Understanding Your Credit Score

Your credit score is a three digit number, ranging from 300 to 850. If you have a credit card, loan, mortgage, cell phone contract, car insurance, or any other type of regular bill, you will have a credit score. Keeping your score high is the single most important thing you can do in the world of personal finance, because it dictates how likely you are to receive good deals in the future.

Credit Score Calculation

Your score is calculated by a company called FICO, and is worked out by the differential weighting of 5 aspects of your financial history. These are:

  1. Payment History (accounting for 35%)
  2. Available Credit (30%)
  3. Length of Credit History (15%)
  4. New Credit (10%)
  5. Type of Credit (10%)

Payment History

Your payment history, quite simply, refers to how reliably you have paid your bills on time each month. If you have late payments or missed payments, you will have damaged this aspect of your score.

This also takes into account how much you currently owe and how long you have been in debt. This is why it is a good idea to pay your charges in full each month. If you find that you are unable to pay your bills in full each month, focus on paying off your longest standing charges first.

Negative aspects of your payment history stay on your record for about 7 years, so if you have worrisome activity within the past 7 years, this will hurt your score.

Available Credit

Available credit refers to how much of your monthly limit you have used (also referred to as credit utilization). If you tend to reach your monthly limit often, this will hurt your credit score.
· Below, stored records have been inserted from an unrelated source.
Relaxed structures: LiC

Biaxial strain was applied to LiC in the (100) plane. Positive strain is tensile. The atoms and the rest of the lattice relaxed, so that the only stress is the imposed one.

LiC (Immm), relaxed in LDA (GPAW):
{"group": "Immm", "cell": {"a": 3.528, "b": 4.768, "c": 5.236}, "sites": [["C", "4g", 0, 0.1311, 0], ["Li", "4j", 0, 0.5, 0.2385]]}

LiC (Immm), -0.75% biaxial strain in the (100) plane, relaxed in PBE (VASP):
{"group": "Immm", "cell": {"a": 3.635, "b": 4.793, "c": 5.326}, "sites": [["C", "4g", 0, 0.1313, 0], ["Li", "4j", 0, 0.5, 0.2389]]}

LiC (Immm), -0.75% biaxial strain in the (100) plane, relaxed in LDA (GPAW):
{"group": "Immm", "cell": {"a": 3.538, "b": 4.732, "c": 5.197}, "sites": [["C", "4g", 0, 0.132, 0], ["Li", "4j", 0, 0.5, 0.2395]]}

LiC (Immm), -0.75% biaxial strain in the (100) plane, relaxed in PBEsol (CP2K):
{"group": "Immm", "cell": {"a": 3.58, "b": 4.768, "c": 5.268}, "sites": [["C", "4g", 0, 0.1321, 0], ["Li", "4j", 0, 0.5, 0.2387]]}

LiC (Immm), -1.5% biaxial strain in the (100) plane, relaxed in PBE (VASP):
{"group": "Immm", "cell": {"a": 3.644, "b": 4.757, "c": 5.286}, "sites": [["C", "4g", 0, 0.1322, 0], ["Li", "4j", 0, 0.5, 0.2398]]}

LiC (Immm), -1.5% biaxial strain in the (100) plane, relaxed in LDA (GPAW):
{"group": "Immm", "cell": {"a": 3.548, "b": 4.696, "c": 5.158}, "sites": [["C", "4g", 0, 0.1329, 0], ["Li", "4j", 0, 0.5, 0.2405]]}

LiC (Immm), -1.5% biaxial strain in the (100) plane, relaxed in PBEsol (CP2K):
{"group": "Immm", "cell": {"a": 3.589, "b": 4.732, "c": 5.228}, "sites": [["C", "4g", 0, 0.133, 0], ["Li", "4j", 0, 0.5, 0.2396]]}

LiC (Immm), -2.25% biaxial strain in the (100) plane, relaxed in PBE (VASP):
{"group": "Immm", "cell": {"a": 3.654, "b": 4.72, "c": 5.246}, "sites": [["C", "4g", 0, 0.1331, 0], ["Li", "4j", 0, 0.5, 0.2408]]}

LiC (Immm), -2.25% biaxial strain in the (100) plane, relaxed in LDA (GPAW):
{"group": "Immm", "cell": {"a": 3.559, "b": 4.661, "c": 5.118}, "sites": [["C", "4g", 0, 0.1338, 0], ["Li", "4j", 0, 0.5, 0.2416]]}

LiC (Immm), -2.25% biaxial strain in the (100) plane, relaxed in PBEsol (CP2K):
{"group": "Immm", "cell": {"a": 3.599, "b": 4.696, "c": 5.189}, "sites": [["C", "4g", 0, 0.1339, 0], ["Li", "4j", 0, 0.5, 0.2407]]}

LiC (Immm), -2.25% biaxial strain in the (100) plane, other dimensions held, relaxed in PBE (VASP):
{"group": "Immm", "cell": {"a": 3.626, "b": 4.72, "c": 5.246}, "sites": [["C", "4g", 0, 0.1331, 0], ["Li", "4j", 0, 0.5, 0.2405]]}

LiC (Immm), -2.25% biaxial strain in the (100) plane, other dimensions held, relaxed in LDA (GPAW):
{"group": "Immm", "cell": {"a": 3.528, "b": 4.661, "c": 5.118}, "sites": [["C", "4g", 0, 0.1338, 0], ["Li", "4j", 0, 0.5, 0.2411]]}

LiC (Immm), -2.25% biaxial strain in the (100) plane, other dimensions held, relaxed in PBEsol (CP2K):
{"group": "Immm", "cell": {"a": 3.571, "b": 4.696, "c": 5.189}, "sites": [["C", "4g", 0, 0.1339, 0], ["Li", "4j", 0, 0.5, 0.2403]]}

Relaxed crystal structures

Sr4OI6 (P63mc), relaxed in r2SCAN+rVV10:
{"group": "P6_3mc", "cell": {"a": 10.464, "c": 8.069}, "sites": [["Sr", "2b", "1/3", "2/3", 0], ["Sr", "6c", 0.2061, 0.7939, 0.3881], ["O", "2b", "1/3", "2/3", 0.2952], ["I", "6c", 0.1343, 0.8657, 0.0101], ["I", "6c", 0.4649, 0.5351, 0.6948]]}

Ca4OI6 (P63mc), relaxed in r2SCAN+rVV10:
{"group": "P6_3mc", "cell": {"a": 10.149, "c": 7.684}, "sites": [["Ca", "2b", "1/3", "2/3", 0.003], ["Ca", "6c", 0.2096, 0.7904, 0.3859], ["O", "2b", "1/3", "2/3", 0.2933], ["I", "6c", 0.1334, 0.8666, 0.0157], ["I", "6c", 0.4624, 0.5376, 0.6957]]}

Be4OI6 (R3), relaxed in r2SCAN+rVV10:
{"group": "R3", "cell": {"a": 7.408, "c": 21.088}, "sites": [["O", "3a", 0, 0, 0], ["Be", "3a", 0, 0, 0.0752], ["Be", "9b", 0.2022, 0.2034, -0.0233], ["I", "9b", 0.3305, 0.3307, 0.0836], ["I", "9b", -0.331, -0.332, -0.0829]]}

Li6OI4 (Im-3m), relaxed in r2SCAN+rVV10:
{"group": "Im-3m", "cell": {"a": 8.336}, "sites": [["O", "2a", 0, 0, 0], ["Li", "12e", 0.2283, 0, 0], ["I", "8c", 0.25, 0.25, 0.25]]}

SiOI2 (Cmc21), relaxed in r2SCAN+rVV10:
{"group": "Cmc2_1", "cell": {"a": 14.687, "b": 7.931, "c": 4.897}, "sites": [["Si", "4a", 0, 0.1143, 0], ["O", "4a", 0, 0.0568, 0.3174], ["I", "8b", 0.1374, 0.2728, -0.0936]]}

Relaxed structures: HfZrCrN3

In HfZrCrN3, one Cr atom in 6 was replaced by Al, V or Mo. All runs used one cell of 36 atoms, in which the atoms and the lattice relaxed.

Al substituting for Cr in HfZrCrN3 (P3m1), 1 in 6, spin-polarized, relaxed in PBE:
{"group": "P31m", "cell": {"a": 5.485, "c": 15.016}, "sites": [["Al", "1a", 0, 0, 0.3328], ["Cr", "1a", 0, 0, 0.8316], ["Cr", "2b", "1/3", "2/3", 0.3325], ["Cr", "2b", "1/3", "2/3", 0.8314], ["Hf", "3c", 0, 0.3343, 0.993], ["Hf", "3c", 0, 0.3366, 0.4951], ["N", "1a", 0, 0, 0.0797], ["N", "1a", 0, 0, 0.5812], ["N", "2b", "1/3", "2/3", 0.0791], ["N", "2b", "1/3", "2/3", 0.5812], ["N", "3c", 0, 0.3241, 0.2627], ["N", "3c", 0, 0.333, 0.7631], ["N", "3c", 0, 0.6671, 0.9081], ["N", "3c", 0, 0.6758, 0.4084], ["Zr", "3c", 0, 0.6619, 0.1713], ["Zr", "3c", 0, 0.6659, 0.6737]]}

V substituting for Cr in HfZrCrN3 (P3m1), 1 in 6, spin-polarized, relaxed in PBE:
{"group": "P31m", "cell": {"a": 5.513, "c": 14.911}, "sites": [["Cr", "1a", 0, 0, 0.8337], ["Cr", "2b", "1/3", "2/3", 0.3323], ["Cr", "2b", "1/3", "2/3", 0.8323], ["Hf", "3c", 0, 0.3317, 0.4938], ["Hf", "3c", 0, 0.3336, 0.9916], ["N", "1a", 0, 0, 0.079], ["N", "1a", 0, 0, 0.5819], ["N", "2b", "1/3", "2/3", 0.0793], ["N", "2b", "1/3", "2/3", 0.5816], ["N", "3c", 0, 0.3336, 0.7628], ["N", "3c", 0, 0.3369, 0.2623], ["N", "3c", 0, 0.6649, 0.4105], ["N", "3c", 0, 0.6665, 0.9081], ["V", "1a", 0, 0, 0.3234], ["Zr", "3c", 0, 0.6665, 0.1737], ["Zr", "3c", 0, 0.6679, 0.6742]]}

Mo substituting for Cr in HfZrCrN3 (P3m1), 1 in 6, spin-polarized, relaxed in PBE:
{"group": "P31m", "cell": {"a": 5.527, "c": 14.919}, "sites": [["Cr", "1a", 0, 0, 0.8346], ["Cr", "2b", "1/3", "2/3", 0.3347], ["Cr", "2b", "1/3", "2/3", 0.8327], ["Hf", "3c", 0, 0.3305, 0.4951], ["Hf", "3c", 0, 0.3333, 0.9904], ["Mo", "1a", 0, 0, 0.3206], ["N", "1a", 0, 0, 0.0778], ["N", "1a", 0, 0, 0.5828], ["N", "2b", "1/3", "2/3", 0.079], ["N", "2b", "1/3", "2/3", 0.5822], ["N", "3c", 0, 0.3339, 0.7628], ["N", "3c", 0, 0.3473, 0.2606], ["N", "3c", 0, 0.6621, 0.4111], ["N", "3c", 0, 0.6663, 0.9077], ["Zr", "3c", 0, 0.6687, 0.6746], ["Zr", "3c", 0, 0.6696, 0.1733]]}

Relaxed structures: Ga2PAs

The amount of Si in Ga2PAs was varied, by putting it in place of one P atom (site 2 of 2) in cells of 32 and 16 atoms. In each cell the atoms and the lattice relaxed.

Ga2PAs (R3m), relaxed in PBE (VASP):
{"group": "R3m", "cell": {"a": 3.978, "c": 38.972}, "sites": [["As", "3a", 0, 0, 0.4388], ["As", "3a", 0, 0, 0.6863], ["Ga", "3a", 0, 0, 0.25], ["Ga", "3a", 0, 0, 0.5025], ["Ga", "3a", 0, 0, 0.75], ["Ga", "3a", 0, 0, 0.9974], ["P", "3a", 0, 0, 0.1887], ["P", "3a", 0, 0, 0.9363]]}

Si substituting for P (site 2 of 2) in Ga2PAs (R3m), 12.5% Si, relaxed in PBE (VASP):
{"group": "R3m", "cell": {"a": 7.958, "c": 39.168}, "sites": [["As", "3a", 0, 0, 0.4391], ["As", "3a", 0, 0, 0.6864], ["As", "9b", 0.0026, 0.5013, 0.4391], ["As", "9b", 0.1667, 0.3334, 0.0198], ["Ga", "3a", 0, 0, 0.2496], ["Ga", "3a", 0, 0, 0.5031], ["Ga", "3a", 0, 0, 0.749], ["Ga", "3a", 0, 0, 0.9969], ["Ga", "9b", 0.0008, 0.5004, 0.7499], ["Ga", "9b", 0.001, 0.5005, 0.2498], ["Ga", "9b", 0.167, 0.334, 0.3304], ["Ga", "9b", 0.1676, 0.3351, 0.8362], ["P", "3a", 0, 0, 0.9361], ["P", "9b", 0.1667, 0.3335, 0.27], ["P", "9b", 0.1675, 0.335, 0.5219], ["Si", "3a", 0, 0, 0.1888]]}

Si substituting for P (site 2 of 2) in Ga2PAs (R3m), 25% Si, relaxed in PBE (VASP):
16
Lattice="-3.9804 0 0 1.9902 -3.4471 0 -1.9902 -1.149 26.2299" pbc="T T T"
As 0 -2.298 0.835
Ga 0 -2.298 3.307
As -1.99 -1.149 4.181
Ga -1.99 -1.149 6.668
P -1.99 -3.447 7.427
Ga -1.99 -3.447 9.819
P 0 -2.298 10.58
Ga 0 -2.298 12.968
As -1.99 -1.149 13.835
Ga -1.99 -1.149 16.323
As -1.99 -3.447 17.204
Ga -1.99 -3.447 19.688
Si -3.98 -2.298 20.572
Ga -3.98 -2.298 23.006
P -1.99 -1.149 23.809
Ga -1.99 -1.149 26.172

Relaxed crystal structures

CdSnAs2 (I-42d), relaxed in HSE06+D3:
{"group": "I-42d", "cell": {"a": 6.055, "c": 11.841}, "sites": [["Cd", "4a", 0, 0, 0], ["Sn", "4b", 0, 0, 0.5], ["As", "8d", 0.2545, 0.25, 0.125]]}

BeSnP2 (I-42d), relaxed in HSE06+D3:
{"group": "I-42d", "cell": {"a": 5.323, "c": 10.691}, "sites": [["Be", "4a", 0, 0, 0], ["Sn", "4b", 0, 0, 0.5], ["P", "8d", 0.1963, 0.25, 0.125]]}

MgSnAs2 (I-42d), relaxed in HSE06+D3:
{"group": "I-42d", "cell": {"a": 6.01, "c": 11.718}, "sites": [["Mg", "4a", 0, 0, 0], ["Sn", "4b", 0, 0, 0.5], ["As", "8d", 0.2496, 0.25, 0.125]]}

MgSnP2 (I-42d), relaxed in HSE06+D3:
{"group": "I-42d", "cell": {"a": 5.819, "c": 11.319}, "sites": [["Mg", "4a", 0, 0, 0], ["Sn", "4b", 0, 0, 0.5], ["P", "8d", 0.2527, 0.25, 0.125]]}
Relaxed structures: Ta4Rh

The outermost plane of Ta on both faces of a (110) film of Ta4Rh was replaced by Ti, V or Nb. The film has 10 atoms in its cell. They relaxed, at the in-plane lattice that an earlier step gave it.

A (110) film of Ta4Rh, about 10 Å thick ({310} on the underlying cubic axes), relaxed in PBEsol:
10
Lattice="3.3006 0 0 -1.6503 5.0407 0 0 0 22.0497" pbc="T T F"
Ta 0 0.94 6.723
Ta 1.65 3.035 7.425
Rh 0 5.031 8.536
Ta 0 2.044 9.479
Ta 1.65 4.037 10.527
Ta 1.65 1.003 11.523
Ta 0 2.997 12.57
Rh 0 0.01 13.514
Ta 1.65 2.005 14.624
Ta 0 4.101 15.327

A (110) film of Ta4Rh, about 10 Å thick ({310} on the underlying cubic axes), with Ti for the outermost Ta, relaxed in PBEsol:
10
Lattice="3.3006 0 0 -1.6503 5.0407 0 0 0 21.6039" pbc="T T F"
Ti 0 0.845 6.543
Ta 1.65 2.981 7.301
Rh 0 5.017 8.26
Ta 0 2.026 9.267
Ta 1.65 4.037 10.303
Ta 1.65 1.004 11.301
Ta 0 3.015 12.337
Rh 0 0.023 13.344
Ta 1.65 2.06 14.303
Ti 0 4.196 15.061

A (110) film of Ta4Rh, about 10 Å thick ({310} on the underlying cubic axes), with V for the outermost Ta, spin-polarized, relaxed in PBEsol:
10
Lattice="3.3006 0 0 -1.6503 5.0407 0 0 0 21.6039" pbc="T T F"
V 0 1.147 6.638
Ta 1.65 3.136 7.287
Rh 0 5.034 8.284
Ta 0 2.023 9.273
Ta 1.65 4.043 10.265
Ta 1.65 0.998 11.339
Ta 0 3.017 12.331
Rh 0 0.007 13.32
Ta 1.65 1.904 14.317
V 0 3.893 14.966

A (110) film of Ta4Rh, about 10 Å thick ({310} on the underlying cubic axes), with Nb for the outermost Ta, relaxed in PBEsol:
10
Lattice="3.3006 0 0 -1.6503 5.0407 0 0 0 21.6039" pbc="T T F"
Nb 0 1.042 6.447
Ta 1.65 3.07 7.225
Rh 1.65 0.012 8.316
Ta 0 2.033 9.267
Ta 1.65 4.041 10.282
Ta 1.65 1 11.322
Ta 0 3.008 12.337
Rh 1.65 5.028 13.288
Ta 1.65 1.97 14.379
Nb 0 3.999 15.156

Relaxed structures: InGaSe2

The amount of Pb in strained InGaSe2 was varied, by putting it in place of one Ga atom in cells of 28 and 16 atoms. In each cell the atoms and the lattice normal to the strained plane relaxed.

Pb substituting for Ga in InGaSe2 (R3m), under +2% of biaxial strain in the (0001) plane (on the ordered crystal's own axes), 14.3% Pb, spin-polarized, relaxed in PBE+D3(BJ) (GPAW):
{"group": "R3", "cell": {"a": 10.507, "c": 24.328}, "sites": [["Ga", "9b", 0.0374, 0.8043, 0.8403], ["Ga", "9b", 0.143, 0.4315, 0.1734], ["In", "3a", 0, 0, 0.291], ["In", "9b", 0.0454, 0.8068, 0.9482], ["In", "9b", 0.1414, 0.4283, 0.2812], ["Pb", "3a", 0, 0, 0.1682], ["Se", "3a", 0, 0, 0.4623], ["Se", "3a", 0, 0, 0.6684], ["Se", "9b", 0.0512, 0.8045, 0.3388], ["Se", "9b", 0.0552, 0.7844, 0.1223], ["Se", "9b", 0.1379, 0.4332, 0.4621], ["Se", "9b", 0.1418, 0.4304, 0.669]]}

Pb substituting for Ga in InGaSe2 (R3m), under +2% of biaxial strain in the (0001) plane (on the ordered crystal's own axes), 25% Pb, relaxed in PBE+D3(BJ) (GPAW):
{"group": "R3m", "cell": {"a": 7.943, "c": 24.483}, "sites": [["Ga", "9b", 0.0085, 0.5043, 0.6131], ["In", "3a", 0, 0, 0.49], ["In", "9b", 0.0059, 0.503, 0.5056], ["Pb", "3a", 0, 0, 0.6129], ["Se", "3a", 0, 0, 0.1218], ["Se", "3a", 0, 0, 0.3212], ["Se", "9b", 0.1747, 0.3493, 0.4457], ["Se", "9b", 0.1813, 0.3627, 0.6639]]}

Generally, it is most beneficial to keep your credit utilization within 30% of your credit limit. So, if your monthly limit is $2,000, aim to charges no more than $600 to your account each month. This will demonstrate to lenders and creditors that you have a lot of unused available credit, which will show that you are a responsible borrower.

If you have multiple cards, your total available credit will be calculated from adding all of your limits together. Luckily, even if you spend a lot, you can keep your credit utilization low by spreading your charges across your accounts.

If your limit is quite low and you find that you usually spend more than 50% of it each month, ask for an increase. This will keep your utilization low because even if you spend the same amount, it will be a smaller percentage of your available credit. Alternatively, if you spend more than usual on one particular month, try to pay it off before your bill arrives.

Length of Credit History

The length of credit history pertains to how long you can demonstrate that you are reliable. How many years have you been paying your phone bill, car insurance, or credit bill? You are considered more reliable and worthy of a loan or mortgage if you can demonstrate that you have maintained a good history for 20 years, whereas you will be less trustworthy if you have only six months of history.

Length of history is important because you can show lenders that you have been reliably paying your bills for years, but accounts for a much smaller portion to ensure that potentially reliable new borrowers are not unfairly disadvantaged.

To keep the length of your credit history as long as possible, do not close your longest standing accounts, even if you no longer use them. They contribute to the age of your credit history. Closing accounts will not remove them from your report immediately; they will remain on your account for the next 7-10 years.

If you have a good history associated with your very first account, do not close it because in 10 years, it will no longer help your credit score. If you have a bad history associated with your first account, you could consider closing it so that it is removed from your report in 7 years, but weigh up the pros and cons of whether it is worth it to shave years off your history.

New Credit

New credit refers to how likely you are to open new accounts. This demonstrates to lenders and creditors that you might not be financially stable; if you regularly apply for new cards or new mortgages, you may have a shortage of money.

Your score will be lowered by a few points every time you open a new card account, but in the grand scheme of things this does not damage your score much if you keep this behavior moderate. Opening one new account every year is reasonable, whilst opening 3 new accounts every couple of months indicates a need for money.

Type of Credit

Basically, there are two main types. The first is installment credit, such as loans or mortgages, in which you pay off a large sum over a series of small installments. The second is revolving accounts, such as credit cards or cell phone contracts, in which you are free to use a certain amount each month as long as you pay your bill.

Aim for a diverse variety of both types of credit because this shows that you are reliable and experienced in each area. However, you should not open accounts solely to boost your score.

Conclusion

A score of at least 700 is considered to be quite good, but if you are thinking of getting a mortgage or multiple cards, you should aim for at least 750 to ensure that you will benefit from low interest rates.